Limitations of Prior Work: When domain and class shifts occur simultaneously, the error rate of pseudo-labels rises sharply, causing self-training to collapse. While introducing active learning for human intervention is intuitive, analysis shows (Fig. 1) that traditional active learning based on entropy/uncertainty tends to select samples with strong class shifts, which yield low annotation gains and introduce training bias.

Key Challenge: High-value samples reside in the "mixed region" where domain and class shifts overlap. Here, pseudo-label error rates are highest (exp. shows ~70-80% in mixed regions vs ~12-15% in pure shift regions), yet existing active learning methods fail to cover this area, leading to wasted annotation budgets.

Goal: Introduce sparse human annotations into the UTTA framework and design a mechanism to precisely locate and annotate mixed-region samples to maximize the utility of the limited budget.
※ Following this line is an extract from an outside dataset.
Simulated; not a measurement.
{"formula": "BaOsCl6", "space_group": "R-3m", "property": "magnetocrystalline anisotropy and orbital moments", "method": {"name": "r²SCAN with spin–orbit coupling", "program": "dft", "known_error": "Our tests hardly cover such a crystal, and so don't give its error."}, "notes": ["In the calculated order, spins are opposed in all of the Os–Os pairs at 6.00 Å and in none at 7.62 Å. The real crystal's pattern can be another.", "With 4d and 5d ions we have set three insulators against measurements, whose sizes are uncertain by a factor of two or three. For SrRu₂O₆ and NaOsO₃ r²SCAN gave the measured easy axis, but a smaller size, by up to about five times, or fifteen with canting left out. For (NH₄)₂ReF₆, with rubidium standing in for its ammonium, it gave about twice the size that a powder's susceptibility suggests, and the other sign.", "The finest k-mesh has 175 points, with a smearing of 0.05 eV.", "The anisotropy is for 0 K, and includes the dipolar energy.", "The remaining notes are on the crystal's structure and ground state.", "Without a U, the gap in r²SCAN+rVV10 of a compound with moments on an open d shell can be several times too narrow.", "With spin–orbit coupling a gap in r²SCAN+rVV10 is usually too narrow, so it needn't be nearer the real one than the gap without.", "The magnetic orders were compared without spin–orbit coupling, which is strong on Os, and can change which is lowest.", "r²SCAN+rVV10 can choose the wrong magnetic order, or give one to a crystal that really has none."], "caution": "Some of these results are doubtful; see the notes after them.", "structure": {"cell": {"a": 9.256, "c": 8.154}, "sites": [["Ba", "3a", 0, 0, 0], ["Os", "3b", 0, 0, 0.5], ["Cl", "18h", 0.1171, 0.8829, 0.669]], "relaxed_in": "r²SCAN+rVV10", "starting_structure": "a calculated one, made by putting other elements into a structure from the Materials Project or the Crystallography Open Database and relaxing it with the learned potential PET-OMat"}, "values": {"anisotropy_constant_MJ_per_m3": -60.1, "anisotropy_energy_meV_per_magnetic_atom": -76, "easy_plane_at_right_angles_to": "c", "direction_is_clear_of_the_known_error": null}, "ground_state": {"method": "r²SCAN+rVV10", "program": "dft", "energy_above_hull_meV_per_atom": 19, "magnetic_order": "antiferromagnetic"}, "notes_on_the_results": {"notes": ["Its anisotropy is larger than any that has been measured without f electrons, so it is probably much too high.", "These values may be far off, even in sign, since it is an insulator whose Os has 3 of one spin's d orbitals, and 1 of the other's, over 80% full. In a 4d or 5d ion with four d electrons, spin–orbit coupling may really cancel the moment.", "The anisotropy is from self-consistent runs with spin–orbit coupling, since second variation fails for it. In r²SCAN, without the coupling, the spin moments within atomic spheres are Os ±1.15, Cl ±0.05 μB. Without spin–orbit coupling, and on a rough k-mesh, the gap is about 0.6 eV. With the coupling, the narrowest in the self-consistent runs is 0.37 eV.", "The spins come out lying in the plane at right angles to c. Along c they cost 75.60 meV per magnetic atom more, so K = −60.07 MJ/m³.", "No orbital moments are given, since they come from second variation, which fails for this crystal.", "The remaining notes are on the crystal's structure and ground state.", "The crystal's strongest bonds, judged by their lengths, formed chains before its relaxation, and now form a three-dimensional network.", "By the formula's charges, its Os has four 5d electrons, and in an octahedron spin–orbit coupling usually leaves such an ion with no moment (J = 0). So the real crystal may well have no moments on Os, and no order of them. In our tests K₂OsBr₆ and Ba₂YIrO₆ kept their moments even with the coupling, though both are really non-magnetic (Warzanowski et al., doi:10.1103/PhysRevB.108.125120, 2023; and Hammerath et al., arXiv:1707.06027, 2017)."]}, "run_times": {"this_property": ["r²SCAN single point with force-theorem magnetic anisotropy, stopped by an error (16 atoms, 50 k-points, spin-polarised): 29 s on 16 vCPUs (Intel Xeon).", "r²SCAN single point (16 atoms, 50 k-points, spin-polarised): 35 s on 4 vCPUs (Intel Xeon).", "pymatgen, Ewald sums of magnetic dipoles: 2 s on 4 vCPUs (AMD EPYC).", "r²SCAN+SOC single point, 4 runs (16 atoms): from 71 s (50 k-points) to 4.6 min (175 k-points) on 16 vCPUs (Intel Xeon), summing to 11 min.", "Together these used 3.1 vCPU-hours."]}}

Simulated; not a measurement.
{"formula": "Rb2S2", "space_group": "P-62m", "property": "point defect", "of": {"defect": "Cl on S's site", "site": ["S", "4h", "1/3", "2/3", 0.1786]}, "method": {"name": "HSE06 supercell at one k-point, with the atoms held where r²SCAN+rVV10 left them after a search in PBEsol, and corrected for its size", "program": "VASP 6.6.1, with our DFT code for the band gap and the permittivities, and pydefect 0.10.1 for the correction"}, "notes": ["Charges from +1 to −1 were calculated, in a supercell of 48 atoms whose images lie 10.7 Å apart. There, at one mean-value k-point, away from Γ, VASP relaxed 14 defect structures with PBEsol, and then, with r²SCAN+rVV10, the best at each charge that the defect held. A relaxation stops, often at its first step in the second functional, once it is predicted to gain under 4 meV more in the first or 8 meV in the second, and that gain is counted. One that runs out of steps may have up to 50 meV left. The size correction (after Kumagai and Oba) uses a static permittivity of 4.7 to 6.4 by axis. Of two sites it is on the one that is lowest at a charge of +1, by 0.06 eV in PBEsol. Its other charges were started only there, and on another site its levels may differ.", "Only the nearest neighbours are listed, so longer bonds may be left out.", "The remaining notes are on the crystal's structure and ground state.", "The gap in r²SCAN+rVV10 is typically 20 to 30% too narrow, by our tests."], "caution": "Some of these results are doubtful; see the notes after them.", "structure": {"cell": {"a": 8.855, "c": 5.981}, "sites": [["Rb", "3f", 0.3054, 0, 0], ["Rb", "3g", 0.6408, 0, 0.5], ["S", "2e", 0, 0, 0.3228], ["S", "4h", "1/3", "2/3", 0.1786]], "relaxed_in": "r²SCAN+rVV10", "starting_structure": "a calculated one from the Materials Project"}, "values": {"host_band_gap_eV": 2.67, "stable_charges": null, "transition_levels": [{"charges": "+1/-1", "above_valence_band_eV": null, "below_conduction_band_eV": null}]}, "ground_state": {"method": "r²SCAN+rVV10", "program": "our DFT code", "energy_above_hull_meV_per_atom": 0, "magnetic_order": "none"}, "notes_on_the_results": {"notes": ["VASP then ran HSE06 on two of the defect's structures and on the perfect cell, with the atoms held. Those are the states that were stable in r²SCAN or might become so, and the hybrid hasn't tested any other charge. The valence-band top is the perfect cell's highest level, moved by r²SCAN's step from its k-point to the true top, and the gap of 2.7 eV is HSE06's by our DFT code.", "The study in r²SCAN has these doubts. At a charge of +1, but for the move of the valence-band top to HSE06's, holes are bound hardly more deeply than in the perfect crystal, if at all, and may lie on the host. So that charge isn't counted. Whether a charge more positive than −1 is stable isn't known, since that turns on an energy that this method can't give. The hybrid ran only on its structures, so a level beside a charge of +1 isn't settled here either.", "As the Fermi level rises through the gap, the defect's charge seems to go from +1 to −1. (+1/−1) isn't settled: at a charge of 0, not every starting structure settled in the search for a distortion that traps its hole. Whatever that state's energy, the charges +1 and −1 cross 1.04 eV above the valence-band top and 1.64 eV below the conduction-band bottom, so the acceptor level is at least that deep. The charge of +1 may not be stable at all, since the state at a charge of 0 may lie lower.", "Counting from the valence-band top, the study from r²SCAN+rVV10's energies, in the same gap, has (+1/−1) unsettled at 0.87 eV. Not all of that study's levels are settled.", "At a charge of +1, it has 6 Rb at 3.22 to 3.41 Å and 1 S at 3.82 Å, where S had 2 S at 2.14 to 3.84 Å and 6 Rb at 3.26 to 3.43 Å (of which 1 S is now 4.75 Å away), and one S atom has moved 2.6 Å away from the defect's site. At a charge of −1, it has 6 Rb at 3.24 to 3.32 Å and 2 S at 3.46 Å, where S had 1 S at 2.14 Å and 6 Rb at 3.26 to 3.43 Å, and lies 0.5 Å off the site, and 2 S atoms have moved 0.8 Å off their sites.", "At a charge of −1, HSE06 leaves a force of 1.0 eV/Å, net of any in the perfect cell, on an atom, so that state might gain up to some tenths of an eV by relaxing.", "Not every starting structure settled in the search for a distortion that traps a hole at a charge of −1, so a lower state at a charge of 0 may have been missed.", "HSE06 often makes so wide a gap too narrow, by a few tenths of an eV or, in the widest, by over 2 eV, so levels may lie further from one edge or both than is given, and one just inside the true gap may be missed.", "Another form of this crystal is 1 meV per atom lower, so this one may be unstable to a distortion that this supercell can't hold."], "on_the_method": {"known_error": "Twenty donors' levels were 0.13 eV from measured ones on average, but the eight deeper than 0.1 eV were 0.3 off and the worst 1.2."}}, "run_times": {"this_property": ["Our DFT code, r²SCAN single point, 2 runs (12 atoms): 10 s (36 k-points) and 16 s (175 k-points) on 4 vCPUs (AMD EPYC).", "Our DFT code, r²SCAN single point with band energies (12 atoms, 36 k-points, bands at 45 k-points): 9 s on 16 vCPUs (AMD EPYC).", "Our DFT code, r²SCAN single point with band energies, 2 runs (12 atoms, 36 k-points): 13 s (bands at 13 k-points) and 15 s (bands at 11 k-points) on 4 vCPUs (AMD EPYC).", "Our DFT code, HSE06 single point (12 atoms, 36 k-points): 38 s on 16 vCPUs (AMD EPYC).", "Our DFT code, r²SCAN single point with band energies (12 atoms, 80 k-points, bands at 4 k-points): 12 s on 4 vCPUs (AMD EPYC).", "Our DFT code, r²SCAN DFPT Γ-point phonons, permittivity and Born charges with their ground state (12 atoms, 45 k-points, further k-points of its own for the field's response): 40 s on 16 vCPUs (AMD EPYC).", "pydefect, finite-size charge corrections, 29 runs: 2 to 5 s each on 4 vCPUs, summing to 89 s.", "Its runs, timed or not, include those on the perfect crystal, and the semilocal search for the defect's structures."]}}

Core Idea: [Expose Mixture + Annotate Confusion] Explicitly expose samples in the dual-shift mixed region to form a candidate pool, select the most informative representatives using reward signals, and integrate scarce annotations with pseudo-labels using contrastive clustering.

Method¶

Overall Architecture¶

EMAC (Exposing Mixture and Annotating Confusion) is a coarse-to-fine two-stage annotation and one-step optimization pipeline. Step 1 (Coarse Filtering) uses SVD to decouple classifier parameters into "known/unknown" subspaces and fits a GMM on unknown energy to expose candidates in the mixed region. Step 2 (Fine Selection) employs a reward-driven Max-Min Entropy strategy to select representative samples that contribute most to distinguishing new/old classes for oracle annotation. Step 3 (Optimization) uses a clustering contrastive loss to joint-optimize annotations and high-confidence pseudo-labels, mitigating decision boundary blurring caused by annotation scarcity.

flowchart LR
    A[Target batch features z] --> B[SVD decoupled classifier<br/>Known/Unknown Subspace]
    B --> C[GMM modeling unknown energy<br/>Bimodal distribution]
    C --> D[Expose confusion candidates Xmix<br/>+ Old-class region Xold / New-class region Xnew]
    D --> E[Reward-driven selection<br/>Max-Min Entropy + EMA]
    E --> F[Oracle labels representative samples → DLT]
    F --> G[Clustering contrastive loss<br/>Balancing labels & pseudo-labels]
    G --> H[Test-time model update]

Key Designs¶

1. Exposing Mixed Candidates: SVD Decoupling + GMM Bimodal Modeling Since source data is unavailable, source knowledge is extracted from classifier weights \(W_{cls} \in \mathbb{R}^{C \times D}\). Singular Value Decomposition performs orthogonal decomposition \(W_{cls} = F_{known}\Sigma F_{unknown}^\top\) to separate "known" basis vectors \(F_{known}\) from "unknown" ones \(F_{unknown}\). Target features \(z\) are projected onto these subspaces as \(z_{known}\) and \(z_{unknown}\), satisfying \(\|z_{known}\|_2^2 + \|z_{unknown}\|_2^2 = 1\). A key observation is that the distribution of unknown energy \(\|z_{unknown}\|_2^2\) is bimodal: low means for old classes and high means for new classes. A GMM fits this: \(p(z_{unknown}) = \pi\mathcal{N}(\mu_{old}, \sigma_{old}^2) + (1-\pi)\mathcal{N}(\mu_{new}, \sigma_{new}^2)\). Samples are partitioned into \(X_{old}\) (below \(\mu_{old}\)), \(X_{new}\) (above \(\mu_{new}\)), and \(X_{mix}\) (between). Annotating \(X_{mix}\) avoids wasting budget on fringe areas, as the error rate in \(X_{mix}\) (~78-83%) is much higher than in \(X_{old}/X_{new}\) (~10-14%).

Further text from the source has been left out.